Alcohol and drugs policy

A policy statement outlining your position on alcohol and drug abuse is a must, particularly if your business is in an industry where health and safety concerns are paramount. You owe a duty to your employees and to third parties to protect their health, safety and welfare as far as reasonably practicable and this includes risks presented by fellow employees.

A statutory duty

The Health and Safety at Work etc. Act 1974 imposes a duty on you to keep your employees (and third parties on your premises) free from risk of harm to their health, safety and welfare so far as is reasonably practicable. This includes a duty to take steps to ensure that your employees are not put at risk by their fellow colleagues, for example because they are under the influence of alcohol or drugs. Your employees are also obliged to co-operate with you, implement your policies and report risks in this regard. Our Alcohol and Drugs Policy statement strikes a fair balance between trying to constructively assist an employee with their alcohol or substance abuse problems and dealing with abuse as a serious disciplinary issue where the rules are broken, for example where alcohol or drugs are consumed or taken on work premises or where there is an incident of alcohol or drug-related misconduct at work.

◆ **TASK A**
List everything that the alcohol and drugs policy text says employees are obliged to do.
◆ **TASK B**
Answer these from the alcohol and drugs policy text:
(i) Which Act imposes the duty to keep employees free from risk of harm?
(ii) In what kind of industry is a policy statement particularly a must?
(iii) Besides employees, who does the duty also protect?

◆ **INFORMATION GIVEN**
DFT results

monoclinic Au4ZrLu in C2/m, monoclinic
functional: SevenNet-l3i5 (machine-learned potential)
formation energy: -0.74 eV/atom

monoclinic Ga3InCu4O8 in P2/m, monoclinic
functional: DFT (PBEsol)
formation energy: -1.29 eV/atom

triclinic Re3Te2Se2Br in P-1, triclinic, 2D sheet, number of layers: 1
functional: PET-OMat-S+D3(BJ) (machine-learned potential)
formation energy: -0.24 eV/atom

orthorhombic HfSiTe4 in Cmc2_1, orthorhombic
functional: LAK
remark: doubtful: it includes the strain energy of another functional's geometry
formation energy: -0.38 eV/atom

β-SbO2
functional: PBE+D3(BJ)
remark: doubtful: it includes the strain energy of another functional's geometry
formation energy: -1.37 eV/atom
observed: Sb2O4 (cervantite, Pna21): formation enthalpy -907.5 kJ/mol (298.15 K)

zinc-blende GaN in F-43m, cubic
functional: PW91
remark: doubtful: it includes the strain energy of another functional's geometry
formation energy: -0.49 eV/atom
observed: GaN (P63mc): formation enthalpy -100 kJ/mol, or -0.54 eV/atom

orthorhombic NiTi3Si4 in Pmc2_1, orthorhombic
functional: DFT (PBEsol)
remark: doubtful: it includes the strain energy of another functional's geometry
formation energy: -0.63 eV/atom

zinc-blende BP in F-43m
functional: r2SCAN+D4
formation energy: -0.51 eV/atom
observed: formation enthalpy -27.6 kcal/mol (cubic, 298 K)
==
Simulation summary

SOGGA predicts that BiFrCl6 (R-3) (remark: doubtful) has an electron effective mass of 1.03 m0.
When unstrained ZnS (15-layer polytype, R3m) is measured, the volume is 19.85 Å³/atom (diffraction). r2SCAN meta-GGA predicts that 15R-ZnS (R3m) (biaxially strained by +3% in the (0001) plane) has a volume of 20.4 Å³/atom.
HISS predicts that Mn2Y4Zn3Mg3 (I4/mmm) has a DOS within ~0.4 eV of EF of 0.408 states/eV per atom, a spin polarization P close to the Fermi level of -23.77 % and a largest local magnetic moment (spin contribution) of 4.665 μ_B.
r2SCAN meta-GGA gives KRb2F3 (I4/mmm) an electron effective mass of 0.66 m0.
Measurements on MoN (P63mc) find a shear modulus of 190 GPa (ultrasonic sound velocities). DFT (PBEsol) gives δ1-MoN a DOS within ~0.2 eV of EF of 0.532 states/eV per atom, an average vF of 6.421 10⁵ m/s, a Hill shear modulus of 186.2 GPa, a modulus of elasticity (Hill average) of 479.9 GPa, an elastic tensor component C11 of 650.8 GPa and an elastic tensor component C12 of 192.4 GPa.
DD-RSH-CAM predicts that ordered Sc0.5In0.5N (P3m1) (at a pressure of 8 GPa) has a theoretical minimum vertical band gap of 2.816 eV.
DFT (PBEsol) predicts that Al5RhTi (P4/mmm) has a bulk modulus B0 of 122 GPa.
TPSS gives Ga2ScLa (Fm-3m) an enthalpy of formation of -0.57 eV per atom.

◆ **TASK RESPONSE A**
Co-operate with the employer
Implement the employer's policies
Report risks

◆ **TASK RESPONSE B**
(i) The Health and Safety at Work etc. Act 1974
(ii) An industry where health and safety concerns are paramount
(iii) Third parties (on the employer's premises)